What differentiates “Pride and Prejudice and Zombies” from its literary source material is its big action sequences, but they’re staged, lit, shot and edited in such muddled fashion, it’s often difficult to tell what’s going on. There’s no visual context to the assaults and no way to determine their source or size, which depletes these scenes of their tension, making it impossible to become engaged. Sometimes this is intentional, as in Steers’ frequent use of blurriness right at the point of when a zombie is about to devour someone, but it doesn’t work in those instances, either. Too often, “Pride and Prejudice and Zombies” is so darkened as to be inscrutable, as in a basement scene when the Bennet sisters are bantering while sparring in preparation for the next possible attack—the women have to worry about both marrying the right man and not being eaten.
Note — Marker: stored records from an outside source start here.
{"compound": "Mn4Fe2GeSi", "space_group": "P-4m2", "system": "at 8 GPa", "method": "r2SCAN", "remark": "doubtful", "lowest optical phonon at the zone centre (negative if imaginary) [cm⁻¹]": 148.0}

First-principles data

Nb2 S7 Se1 Sn2 [P3m1] | r2SCAN+rVV10 | average DOS within approximately ±0.4 eV of the Fermi level 0.464 states/eV per atom
Ge4 Ni4 Ti3 [Immm] | r²SCAN | mean atomic volume 13.7 A^3/atom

r²SCAN+rVV10 with HSE06 band edges run on Ca2PI (0001) (R-3m) with a BaB2Se6 (001) (Cmce) overlayer, coincidence cell 2 finished: valence band lineup (film measured from the substrate) = -0.424 eV, conduction band lineup (film measured from the substrate) = -0.158 eV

Calculated properties

InGaZnO4 in a low-density amorphous state at 5.24 g/cm³, 24 In atoms, quenched structure 7, no defects by r2SCAN (remark: such values missed their lab check, which had only other elements; a learned potential made the glass) → absolute indium-115 quadrupolar coupling C_Q averaged over all indium atoms 206 MHz, average absolute ¹¹⁵In NQCC (C_Q) across the 4 sites bonded to 4 O atoms 282 MHz, average absolute ¹¹⁵In NQCC (C_Q) across the 14 sites bonded to 5 O atoms 195 MHz, average absolute ¹¹⁵In NQCC (C_Q) across the 6 sites bonded to 6 O atoms 182 MHz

Compound	Method	Remark	Dissociation energy at 0 K [eV]
the gas-phase dissociation GeF3(OH)⁺ → GeF2(OH)⁺ + F	ωB97M-V//ωB97X-D3(BJ)	not checked against measurements	1.96
reaction SbI⁺(g) → Sb⁺(g) + I(g)	ωB97M-V//ωB97X-D3(BJ)	not checked against measurements; an atom's spin-orbit lowering may be too small	2.57
gas-phase dissociation GaCl(NMe3)⁻ → Ga(NMe3) + Cl⁻	ωB97M-V//ωB97X-D3(BJ)	not checked against measurements; more diffuse functions might bind the anion more; the ion is at best metastable; a dipole-bound anion wouldn't show in this basis	1.16
gas-phase dissociation Ta(SiMe3)Cl4⁺ (rearranged) → TaCl4 + SiMe3⁺	ωB97M-V//ωB97X-D3(BJ)	not checked against measurements	1.07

In case it’s been a while since you read the book in high school English class: “Pride and Prejudice” centers on headstrong Elizabeth Bennet (Lily James), the second-oldest of five daughters of average means who’s not nearly so obsessed with marrying up as her mother (Sally Phillips) is. While her beautiful older sister, Jane (Bella Heathcote), becomes romantically involved with the handsome and obscenely wealthy Mr. Bingley (Douglas Booth), Lizzie enters into a love-hate relationship with Bingley’s close friend, the even more obscenely wealthy Mr. Darcy (Sam Riley). Social classes clash and sparks fly. Misunderstandings arise but eventually clear up, characters are forced to admit to both their pride and their prejudice, and everyone lives happily ever after.
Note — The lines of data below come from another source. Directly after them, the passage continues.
Computed values

Hg₂SiS₄ (101) (space group #121), 5.0 Å film by DFT (PBEsol) -> IP 6.27 eV
PtSn₂S₆ (space group #12), 2D sheet, 2 layers by r2SCAN+D3(BJ) -> mean nearest-neighbor separation 2.464 Å, height difference Δz between the highest and lowest atoms 8.775 Å, average interlayer spacing 5.785 Å
PtNi₃Ta₈ (space group #89) by DFT (r2SCAN) -> N(E) within ~0.4 eV of EF 0.795 states/eV per atom, shear modulus (VRH average) 103.4 GPa, isotropic Young's modulus in the Voigt–Reuss–Hill (VRH) scheme 270.6 GPa, alloy formation enthalpy from the I4/mcm parent compounds Ta₂Ni and Ta₂Pt -5.375 meV per atom, ν_VRH 0.309, longitudinal sound velocity vl (polycrystalline) 4.873 km/s
Tl2PdClBr3 (space group Amm2), neutral Br vacancy (site 2 of 2), 28-atom cell by DFT (r2SCAN) -> mean radial displacement of the defect's first coordination shell (positive outward) 0.189 Å, greatest distance moved by any host atom 0.300 Å
Al₃Ru₆NbTi₂ (space group #12), neutral vacancy on the Al sublattice (site 2 of 2), 24-atom cell by DFT (PBEsol) -> N(E) within ~0.4 eV of EF 0.797 states/eV per atom
Ir2RhPt (space group P4/mmm) by DFT (r2SCAN) -> unit cell dimension a 3.856 Å, c 3.854 Å
OsMgO₄, (010)-oriented film, about 13 Å thick ({110} on the underlying tetragonal axes), with S for the outermost O by DFT (PBEsol) -> vacuum work function 5.36 eV
LiPoO₂Br (001) (space group #11), 7.2 Å film by DFT (r2SCAN) -> electron affinity (EA) 3.99 eV
Pd₅Ti₂ (space group #2), neutral vacancy on the Pd sublattice (next to 8 Pd and 4 Ti), 28-atom cell, Pd-rich by hybrid DFT (HSE06) (remark: doubtful: it includes the strain energy of another functional's geometry) -> defect formation energy 2.22 eV
tin monosulfide (001) (space group #19), 19.4 Å film by WC -> electron affinity (EA) 3.79 eV; vs expt.: SnS (Pnma): electron affinity = 3.65 eV (single crystal, 300 K, XPS and IPES)
Bi₂Ni (110) (space group #205), 9.2 Å film by rev-vdW-DF2 -> N(E) within ~0.2 eV of EF 0.577 states/eV per atom
Y₄N₂STe₂ (space group #12) by WC -> mean atomic volume 23.3 Å^3/atom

In the zombified version, though, the Bennet girls have all been trained as warriors, and the social-strata element comes into play in regards to the location where that training takes place (Japan for the elite, China for everyone else). George Wickham (Jack Huston) isn’t just predatory and untrustworthy, he also might not be entirely alive. And the haughty Lady Catherine de Bourgh (a fierce, sleek Lena Headey) is the most celebrated zombie-killer of them all—with an eye patch to prove it.
Sometimes, this mixture works—mainly in the quieter, calmer moments, as when the characters sit around a drawing room cleaning their guns or one-upping each other while comparing their expertise in the deadly arts. And as the sisters dress in their finest gowns and style their hair for a ball, they also carefully slide daggers into their garters for protection. The small, deadpan moments in Steers’ script have more of an impact than the massive, noisy set pieces.